Roasting beets is as easy as wrapping them up in foil and tossing them in an oven for an hour. The results are sweet and meaty with a colorful deep burgundy hue. They can be sliced or chopped, and tossed into to salads, mixed with grains, or sautéed with other greens. Beets make a tasty partner because they tend to accentuate the other ingredients on the plate, and offer a nice contrast in texture and taste, plus they’re loaded with vitamins and sugars that give you a natural boost of energy.

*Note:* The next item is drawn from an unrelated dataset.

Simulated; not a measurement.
{"formula": "KHo(SO4)2·H2O", "space_group": "P2_1/c", "property": "orbital make-up of the electronic states", "method": {"name": "r²SCAN, with Löwdin's projections of the states", "program": "our DFT code", "known_error": "In our tests on 61 crystals, our DFT code and VASP agreed within 0.05 eV on a centre and 1 point on a share nine times in ten, but another choice of orbitals often changes a share by 10 to 60% of itself, and typically moves a centre by 0.1 eV, or by 0.3 for an early metal's d and 0.7 for a metal's p."}, "notes": ["Our DFT code projects the states on free atoms' orbitals, made orthogonal by Löwdin's method, and our own script averages over energy, so counts and shares are approximate.", "A shell's centre is the mean energy of the middle 80% of its filled states, over all its element's atoms, and its marks are the means around their 10% and 90% points. Its count includes its share of the bonds, so a formally empty shell has one too.", "What a shell has below the lowest energy that is counted, as in the 2s bands of N, O and F, is left out, so its count can be short.", "Energies are from the valence-band top, and states are counted down to −12 eV, or −17 for K 3p. A shell may have gaps between its marks, so its centre is a mean and needn't be a level. Weight in a distant band can pull a mark far out, and the centre too.", "The shares of the highest filled and the lowest empty state are means over any states that are degenerate with them. Those within 0.3 eV can differ, since a flatter band nearby can outweigh that state.", "The rest of the states lies in shells that aren't named, such as most elements' outer s, or in no orbital, as between the atoms. At the lowest empty state it is so large that the named shells are a poor description. Most metals' empty p shells aren't projected on, so their neighbours' counts and shares take in part of that weight.", "The d shell of Ho is wide enough to take in part of the neighbours' states, so its weight in the filled states can be too high.", "The remaining notes are on the crystal's structure and ground state.", "Ho is calculated as trivalent, with its 4f electrons held in the core, so their moment and levels are left out. Its PAW file is pslibrary's, regenerated with an added f projector that was set by agreement with VASP.", "The gap in r²SCAN is usually too narrow, but the 4f levels that are left out, above all Pr's and Tb's, can really lie inside a wide gap, and make the real one narrower still."], "values": {"filled_shells": {"K 3p": {"electrons_per_atom": 6.0, "centre_eV": -10.83, "lower_mark_eV": -10.9, "upper_mark_eV": -10.8}, "Ho 5d": {"electrons_per_atom": 1.2, "centre_eV": -4.12, "lower_mark_eV": -7.8, "upper_mark_eV": -0.9}, "H 1s": {"electrons_per_atom": 0.3, "centre_eV": -6.85, "lower_mark_eV": -7.5, "upper_mark_eV": -4.3}, "S 3p": {"electrons_per_atom": 1.2, "centre_eV": -6.0, "lower_mark_eV": -6.5, "upper_mark_eV": -4.1}, "O 2p": {"electrons_per_atom": 4.9, "centre_eV": -2.83, "lower_mark_eV": -6.7, "upper_mark_eV": -0.3}}, "shares_within_0.3_eV_of_the_valence_band_top_percent": {"O 2p": 98, "Ho 5d": 1, "the rest": 1}, "shares_within_0.3_eV_of_the_conduction_band_bottom_percent": {"Ho 5d": 66, "O 2p": 6, "S 3p": 3, "H 1s": 2, "the rest": 23}, "shares_of_the_highest_filled_state_percent": {"O 2p": 98, "Ho 5d": 1, "the rest": 1}, "shares_of_the_lowest_empty_state_percent": {"H 1s": 8, "O 2p": 2, "Ho 5d": 2, "the rest": 88}}, "structure": {"cell": {"a": 10.064, "b": 8.189, "c": 10.259, "beta": 119.15}, "sites": [["K", "4e", 0.2074, 0.1659, 0.1849], ["Ho", "4e", 0.2543, 0.641, 0.0399], ["H", "4e", 0.3202, 0.5172, 0.4777], ["H", "4e", 0.44, 0.5581, 0.6387], ["S", "4e", 0.0534, 0.6348, 0.1828], ["S", "4e", 0.4935, 0.2062, 0.5961], ["O", "4e", 0.0627, 0.7407, 0.5813], ["O", "4e", 0.084, 0.7093, 0.3251], ["O", "4e", 0.1014, 0.0638, 0.3861], ["O", "4e", 0.167, 0.5089, 0.202], ["O", "4e", 0.3355, 0.5821, 0.5634], ["O", "4e", 0.3764, 0.6178, 0.9024], ["O", "4e", 0.4002, 0.091, 0.629], ["O", "4e", 0.4022, 0.2102, 0.9546], ["O", "4e", 0.4441, 0.6745, 0.279]], "relaxed_in": "r²SCAN", "starting_structure": "a measured one from the Crystallography Open Database"}, "ground_state": {"method": "r²SCAN", "program": "our DFT code", "energy_above_hull_meV_per_atom": 0, "magnetic_order_without_4f_moments": "none"}, "notes_on_the_results": {"notes": ["The highest energy at which K 3p holds most of the states is −10.79 eV, and the next band begins 1.40 eV above that."]}, "run_times": {"this_property": ["Our DFT code, r²SCAN single point with density of states (60 atoms, 3×3×3 k-mesh, 7×7×7 k-mesh for the density of states): 2.6 min on 16 vCPUs (AMD EPYC)."]}}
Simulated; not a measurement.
{"formula": "Rb4Np3PuO12", "space_group": "Fmmm", "property": "effective masses", "method": {"name": "r²SCAN without spin–orbit coupling or phonons, as the bare bands' conductivity masses, averaged over each edge's carriers at 300 K", "program": "The DFT code and BoltzTraP2 26.3.1"}, "notes": ["A carrier's mass is the harmonic mean over directions.", "The distance to the next band is the least at one k-point, among the states within 0.1 eV of the edge.", "The moments are held in their order, which a real crystal may have lost at 300 K. Another order, even of nearly the same energy, can halve or double a heavy mass.", "Values are capped at 50 mₑ. A heavier mass is only rough, and the interpolation's noise can make it far too light.", "The calculated cell is nearly 8 copies of a smaller one. That folds the bands, so the next band can be the same one, brought from another wavevector.", "In reality an actinide's 5f bands are much changed by spin–orbit coupling and by correlation, which are left out, so the figures for any edge that is made of them are only a rough guide.", "The remaining notes are on the crystal's structure and ground state.", "A partly filled 5f shell has several states in r²SCAN, and a calculation can end in one that is up to 0.1 eV per atom above the lowest, with another gap and another ranking of the magnetic orders. An order of the 5f electrons can distort a crystal far more here than it really does: in our tests it strained a cubic one by 3.5%.", "The ground state's moments on neptunium and plutonium are the spins alone, without the orbital moments that spin–orbit coupling brings. The real moments on neptunium and plutonium, and their order, may be quite different, or they may vanish.", "r²SCAN puts the filled 5f levels of neptunium and plutonium too high and the empty ones too low, so the real gap may be much wider than r²SCAN's, as it was by 1.5 to 2 eV in our tests of three dioxides.", "The ground state's band edges weren't searched for again with spin–orbit coupling, so its gap with that may be too wide. The ground state's two gaps alone don't show whether spin–orbit coupling has inverted the bands.", "With spin–orbit coupling a gap in r²SCAN is usually too narrow, unless the bands are inverted, so it needn't be nearer the real one than the gap without.", "r²SCAN can choose the wrong magnetic order, or give one to a crystal that really has none."], "caution": "Some of these results are doubtful; see the notes after them.", "values": {"electron_mass_mₑ": 4.9, "electron_masses_by_direction_mₑ": {"along a": 2.4, "along c": 9.7, "along b": 11}, "electron_density_of_states_mass_mₑ": 6.1, "effective_density_of_conduction_states_at_300_K_per_cm3": 3.8e+20, "distance_to_the_next_conduction_band_of_its_spin_eV": 0.0, "hole_mass_mₑ": 20, "hole_masses_by_direction_mₑ": {"along b": 14, "along c": 14, "along a": "over 50"}, "hole_density_of_states_mass_mₑ": 17, "effective_density_of_valence_states_at_300_K_per_cm3": 1.8e+21, "distance_to_the_next_valence_band_of_its_spin_eV": 0.0}, "structure": {"cell": {"a": 8.639, "b": 12.206, "c": 12.259}, "sites": [["Rb", "8d", 0.25, 0, 0.25], ["Rb", "8e", 0.25, 0.25, 0], ["Np", "4a", 0, 0, 0], ["Np", "8c", 0, 0.25, 0.25], ["Pu", "4b", 0, 0, 0.5], ["O", "8f", 0.25, 0.25, 0.25], ["O", "8g", 0.2524, 0, 0], ["O", "16m", 0, 0.1314, 0.1308], ["O", "16m", 0, 0.1315, 0.3666]], "relaxed_in": "r²SCAN", "starting_structure": "a calculated one from the Alexandria database"}, "ground_state": {"method": "r²SCAN", "program": "dft", "energy_above_hull_meV_per_atom": 49, "magnetic_order": "antiferromagnetic", "kind_of_order_is_decided_in_this_method": false}, "notes_on_the_results": {"notes": ["Spin–orbit coupling, which is left out, takes much of r²SCAN's gap, so the real masses may be far from these, and even several times lighter.", "Holes: 13.7 mₑ along b, 14.1 along c and 460 along a, with a harmonic mean of 20.5. Their density-of-states mass, with all bands and valleys, is 16.9 mₑ. Two bands of one spin meet at the edge, to within 5 meV.", "The gap of these bands, 0.77 eV, is well under HSE06's, 2.36, so their edges may be other states than the real ones, or have other shapes.", "The remaining notes are on the crystal's structure and ground state.", "The crystal's structure is within 0.1 Å of space group I4/mmm.", "The crystal's relaxation began in space group Im-3m with 20 atoms in the primitive cell, and didn't keep that symmetry.", "The magnetic order is undecided, since the states that were compared may fill their orbitals differently.", "Against the structure on which the magnetic orders were first compared, the lowest one's relaxation shifts atoms by up to 0.11 Å."], "on_the_method": {"known_error": "We have no test on magnets or on bands as narrow as its electrons' and holes', whose masses depend strongly on the functional, and whose real carriers often hop as small polarons."}}, "run_times": {"this_property": ["r²SCAN single point with band energies, 6 runs (40 atoms, 54 k-points, spin-polarised): from 4.7 min (bands at 32 k-points) to 14 min (bands at 160 k-points) on 16 vCPUs (Intel Xeon), summing to 63 min.", "BoltzTraP2, band interpolation and Boltzmann transport (40 atoms, 32 bands, 215 irreducible k-points): 4 s on 4 vCPUs (AMD EPYC).", "Together these used 17 vCPU-hours."]}}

Valentine’s Day is at the end of the week, and for most of us, we’re staying home and cooking, like I do most years anyway. It’s fun to create heart-shaped foods on the plate and beets can be transformed by using a cookie cutter to slice through them. The softened beets creates a simple symbol of love, and quite fun to place with a few peppery arugula leaves.
The feta cream is a simple puree of cheese and cream, that creates a dollop of saltiness and brings this salad all together to accompany a fun Valentine’s Day meal. The three components; bitter, sweet and salty are super satisfying and I’m sure your loved one will think so too.
2-3 large beets
2 cups arugula leaves
2 teaspoons rice wine vinegar
3 ounces feta cheese, crumbled
1/4 cup heavy cream
pinch of salt & pepper
1. Preheat oven to 400 degrees. Place beets in foil and drizzle with 2 teaspoons olive oil. Wrap beets tightly and roast in oven for 1 hour. Insert knife to make sure they are tender. Remove and let cool. This can be done, one day ahead and chilled in refrigerator.
2. Using a paring knife, peel beets and cut into 1/4 inch thick slices horizontally. Using a small heart-shaped cookie cutter, cut through each beet, set aside.
3. To make the feta cream – add feta and cream to a food processor. Puree until smooth, about 1 1/2 minutes. Add salt and pepper and pulse, until combined. Layer greens on a large plate or platter and top with heart-shaped beets. Spoon feta cream over the top and drizzle entire plate with vinegar. Serve immediately, Enjoy!